Hi from 1066 – A Medieval Mosaic
After we had fed the cats and Beth at lunchtime we headed off towards Ablington to do a few caches. There is an amazing geocaching track called GCW or Great Cotswold Walk. It is a series of 130 caches covering 37 km on footpaths, bridleways and some country lanes. You walk through some beautiful villages and see some fantastic views of the Cotswolds. There are three loops of caches from Quenington and back 1 -37 & 71 – 93 (16 km), Ablington and back 38 – 70 (10 km) and the Lower Loop Quenington and back 94 – 130 (11 km)
I would love to do it all but not all at once as some people do. We have previously done 14 and today did another 6. We would have done more but we have an appointment later.

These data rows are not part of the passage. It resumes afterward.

DFT results

With r²SCAN+rVV10, we obtain for iPrOH adsorbed on bare MgO(100) (coverage 0.71 per nm², intact) a shortest bond from adsorbate O to surface Mg of 2.18 Å, a shortest hydrogen bond (O-H···O, from the adsorbate's H to the acceptor) of 1.75 Å and a largest change in O-H bond length on adsorption of 0.034 Å.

Computed values

Compound  Symmetry  Case  Theory  Remark  Result
rhombohedral Mg1 Se2  No. 166  -  r2SCAN meta-GGA  -  lowest optical phonon at the zone centre (negative if imaginary) 93.23 cm⁻¹
hexagonal O4 Si1 Ti1  No. 186  -  DFT (PBEsol)  doubtful  hole mass (harmonic mean over directions) 1.781 m_e
tetragonal Cl1 F5 Ti1 Zr1  No. 107  -  HSE06 hybrid DFT  not the ground state  largest spin moment on one atom 1.488 μB
tetragonal Mg1 Sn2 Y1  No. 123  -  SCAN  -  calculated band gap 0.00 eV
orthorhombic Lu2 S3  No. 62  constrained to the Sb<sub>2</sub>S<sub>3</sub> lattice  rVV10  -  mean distance to the nearest neighbour 2.727 Å; mean distance from the Lu site to its first shell of neighbours 2.773 Å
TiAl3-type Pd<sub>3</sub>In  No. 139  uniaxially strained by +1.5% along [110]  PET-OMat-S (machine-learned potential)  without LO-TO splitting  top optical phonon 189 cm⁻¹
ZnCd3As4O14  C2  -  MACE-MPA-0 (machine-learned potential)  -  volume 13.9 Å³ per atom
orthorhombic Al2 Mo1 Ti1  No. 44  -  DFT (PBEsol)  -  energy of formation -0.27 eV per atom
rhombohedral Ba2 Rh2 Zn1  No. 166  ε<sub>biax</sub> = -2.4% in the (0001) plane  HSE06 hybrid DFT  -  calculated band gap 0.00 eV
triclinic Au1 Cd1 Na1 S2 Se2 Si1  No. 1  -  PET-MAD-S 1.6 (machine-learned potential)  -  shear modulus (Hill average) 13.62 GPa; Young's modulus (Hill average) 35.74 GPa; Poisson's ratio (Hill average) 0.312; longitudinal speed of sound in a polycrystal 3.174 km/s; transverse speed of sound in a polycrystal 1.659 km/s; elastic Debye temperature 190.4 K
tetragonal Ir1 Mg1 Zn1  No. 107  -  DFT (PBEsol)  without LO-TO splitting  top optical phonon 313 cm⁻¹
monoclinic C3 Nb1 V1 W1  No. 8  -  PET-OMAD-S (machine-learned potential)  -  energy of formation -0.25 eV per atom
tetragonal In2 S1 Se2  No. 109  -  r2SCAN meta-GGA  -  lattice constant a 7.483 Å; lattice constant c 12.14 Å; density 4.099 g/cm³; mean distance to the nearest neighbour 2.491 Å; mean distance from In to its 4 nearest neighbours 2.585 Å
Cu2CdHfSe2Te2  Fmm2  +1% biaxial strain in the (001) plane  r2SCAN meta-GGA  -  lattice constant a 8.603 Å; lattice constant b 8.662 Å; lattice constant c 11.70 Å; density 6.332 g/cm³; mean distance to the nearest neighbour 2.534 Å; shortest distance from Hf to its first shell of neighbours 2.538 Å
monoclinic Mo1 N3 Nb2  No. 8  -  revTPSS  doubtful: it includes the strain energy of another functional's geometry  energy of formation -0.96 eV per atom
tetragonal Cu1 Hf1 Pt1 Zn1  No. 119  -  r2SCAN meta-GGA  -  energy of formation -0.52 eV per atom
bulk self-diffusion of aluminum / RPBE (remark: the same calculation in r2SCAN missed its lab check) / VFE of Al 0.65 eV / energy required to form an Al self-interstitial 2.84 eV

Simulation summary

CaIn3Bi4 (C2/m) by r²SCAN+rVV10 (remark: metallic, and in good metals electrons carry most of the heat) → K/G 4.05, speed of sound (longitudinal) 2.65 km/s, shear wave velocity 1.14 km/s, Debye sound velocity v$_{D}$ 1.29 km/s, T$_{D}$ 125 K, lower limit of lattice thermal conductivity 0.29 W/(m·K)
Sr$_{3}$Ti$_{2}$NbO$_{9}$ (No. 164) by r²SCAN+U (remark: metallic, and in good metals electrons carry most of the heat) → K/G 1.68, speed of sound (longitudinal) 7.92 km/s, shear wave velocity 4.56 km/s, Debye sound velocity v$_{D}$ 5.07 km/s, T$_{D}$ 652 K, lower limit of lattice thermal conductivity 1.8 W/(m·K)
Ta2Pt9Ag (P4/mmm) by DFT-r2SCAN (remark: metallic, and in good metals electrons carry most of the heat) → K/G 2.69, speed of sound (longitudinal) 4.36 km/s, shear wave velocity 2.18 km/s, Debye sound velocity v$_{D}$ 2.44 km/s, T$_{D}$ 291 K, lower limit of lattice thermal conductivity 0.78 W/(m·K)
ScZr$_{2}$Ni$_{4}$Si$_{4}$ (No. 71) by DFT-r2SCAN (remark: metallic, and in good metals electrons carry most of the heat) → K/G 1.55, speed of sound (longitudinal) 7.16 km/s, shear wave velocity 4.21 km/s, Debye sound velocity v$_{D}$ 4.67 km/s, T$_{D}$ 574 K, lower limit of lattice thermal conductivity 1.5 W/(m·K)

We went to Fairford ( see also May 28) as we wanted to see the church and to do the church micro there before we headed back to Burford. A gentleman manning the church took us around to show us the highlights. St Mary’s possesses the only complete set of medieval stained glass in England. Other churches have superb glass, but at Fairford, the complete original glass is still in place, as it was set there over 500 years ago. Only one small section of the west window had to be replaced in 1864. There are 28 windows, arranged in sequence to tell Biblical stories to a largely illiterate population. There is a sequence of 9 windows telling the Life of Christ, beginning by the organ, and culminating at the Great West Window, which depicts the Last Judgement.
There was a church there as early as the 11th century, but the earliest parts of the current building are 13th-century foundations in the northeast corner and in the lowest parts of the central tower. The early medieval church was completely rebuilt around 1490 at the expense of John Tame, a wealthy wool merchant. Tame sought permission from the Diocese of Worcester to pull down the earlier church, with the exception of the 14th-century tower. The tower remained as part of the new church, though it was raised in height with exquisitely carved corner turrets, and buttressed to take the extra weight.
Tame died in 1500 and is commemorated by a very fine table tomb and brass in the Lady Chapel. He lived long enough to see ‘his’ church dedicated in 1497. The glass for which St Mary’s is famous was installed under Tame’s son Edmund, who took over the building project on his father’s death. Edmund Tame also had beautifully carved screens installed.
There was also a great set of 14 misericords and some fantastic tapestry kneelers. The church micro numbers were taken from inside the church but then we realised that we had run out of time and it was time to head to Burford. We will have to come back another time to get the church micro and ‘A Fine Pair’ which we didn’t find last time. Beth was a welcome guest in the church although it always feels alien to us taking dogs into buildings including the churches. We don’t often do it unless someone particularly invites the dog in.
At the Warwick Hall cafe, we met up with Andy who has now retired from his work as a verger at the Burford church. He was keen to catch up on all our adventures and we spent an hour chatting happily. They make a great latte! When Andy showed us around the church on our last day in Burford he had mentioned that Donny and Marie Osmond had visited the church and found some ancestors in the churchyard. The surname was Titcombe and we saw their headstones.
Another nice day, cool but not raining.